What to produce:
In the message on running MPLS down to the CPE, what is named as the biggest advantage for the writer's side?
++++ Text segment ++++
[c-nsp] MPLS down to the CPE

Pshem Kowalczyk pshem.k at gmail.com
Sat Jul 6 17:19:07 EDT 2013


There are ways of separating the 'core' MPLS from 'access' MPLS, with
separate IGP domains. Cisco came up (well not really, but at least
they made their devices compliant) with Unified MPLS
(http://www.cisco.com/en/US/prod/collateral/optical/ps5726/ps11348/white_paper_c11-656286_ps6557_Products_White_Paper.html).
This sort of setup scales very well for mobile backhaul, but also can
be used for MetroE (L2) backhaul.
For us the biggest advantage comes from the fact that existing MPLS
network can be easily extended into access, with minimal changes to
the core (i.e. once UMPLS is set up in the core - services are only
provisioned onto the CPE).  We're considering this setup also for L3
services - it reduces the number of touch points to get the service
running. Instead of provisioning the CE and then two PEs - only one
(CPE-PE) has to be provisioned.

kind regards
Pshem


On 7 July 2013 03:16, Phil Bedard <philxor at gmail.com> wrote:
> Most of the time these aren't L3 customers it is L2VPN. Like an
> instance doing cell backhaul where a customer wants two circuits which
> take diverse paths around a ring. You can do it with G.8032 and
> different VLANs but its somewhat easier using MPLS along with the
> benefit of the 50ms protection RSVP-TE can provide. Or IP FRR If you
> aren't in a ring scenario which breaks it.
++++ Exercise data ++++
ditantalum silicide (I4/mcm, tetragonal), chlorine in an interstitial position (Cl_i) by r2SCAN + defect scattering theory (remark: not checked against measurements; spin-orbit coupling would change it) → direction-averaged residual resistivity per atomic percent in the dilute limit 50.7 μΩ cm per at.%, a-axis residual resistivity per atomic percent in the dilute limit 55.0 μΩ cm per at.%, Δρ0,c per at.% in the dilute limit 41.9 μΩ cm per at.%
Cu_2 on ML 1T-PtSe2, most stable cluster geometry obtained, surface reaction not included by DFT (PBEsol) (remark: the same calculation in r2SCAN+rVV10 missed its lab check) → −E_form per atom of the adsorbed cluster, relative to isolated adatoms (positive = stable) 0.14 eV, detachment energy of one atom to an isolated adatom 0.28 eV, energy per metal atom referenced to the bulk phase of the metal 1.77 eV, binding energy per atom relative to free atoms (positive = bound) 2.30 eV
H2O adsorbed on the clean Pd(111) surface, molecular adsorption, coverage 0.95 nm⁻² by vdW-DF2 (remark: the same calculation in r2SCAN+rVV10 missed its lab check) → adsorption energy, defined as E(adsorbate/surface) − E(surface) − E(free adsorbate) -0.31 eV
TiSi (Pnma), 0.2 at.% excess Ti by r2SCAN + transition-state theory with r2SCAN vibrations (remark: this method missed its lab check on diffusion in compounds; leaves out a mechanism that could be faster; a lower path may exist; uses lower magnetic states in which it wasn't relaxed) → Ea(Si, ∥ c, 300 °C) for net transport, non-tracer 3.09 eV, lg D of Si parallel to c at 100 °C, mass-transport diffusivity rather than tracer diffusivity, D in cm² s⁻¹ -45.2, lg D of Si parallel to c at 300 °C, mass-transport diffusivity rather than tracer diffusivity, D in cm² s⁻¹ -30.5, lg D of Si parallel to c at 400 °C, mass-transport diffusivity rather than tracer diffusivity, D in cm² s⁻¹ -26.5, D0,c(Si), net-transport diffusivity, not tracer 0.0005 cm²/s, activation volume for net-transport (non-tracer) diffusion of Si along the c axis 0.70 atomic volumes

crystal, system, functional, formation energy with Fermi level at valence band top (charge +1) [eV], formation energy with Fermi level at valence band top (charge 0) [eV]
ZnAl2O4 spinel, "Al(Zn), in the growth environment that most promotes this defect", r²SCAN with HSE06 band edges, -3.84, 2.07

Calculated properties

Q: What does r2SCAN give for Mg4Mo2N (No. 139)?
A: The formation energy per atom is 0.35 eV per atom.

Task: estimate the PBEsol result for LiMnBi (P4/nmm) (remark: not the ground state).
++++
Exercise result:
The existing MPLS network can be easily extended into access, with minimal changes to the core.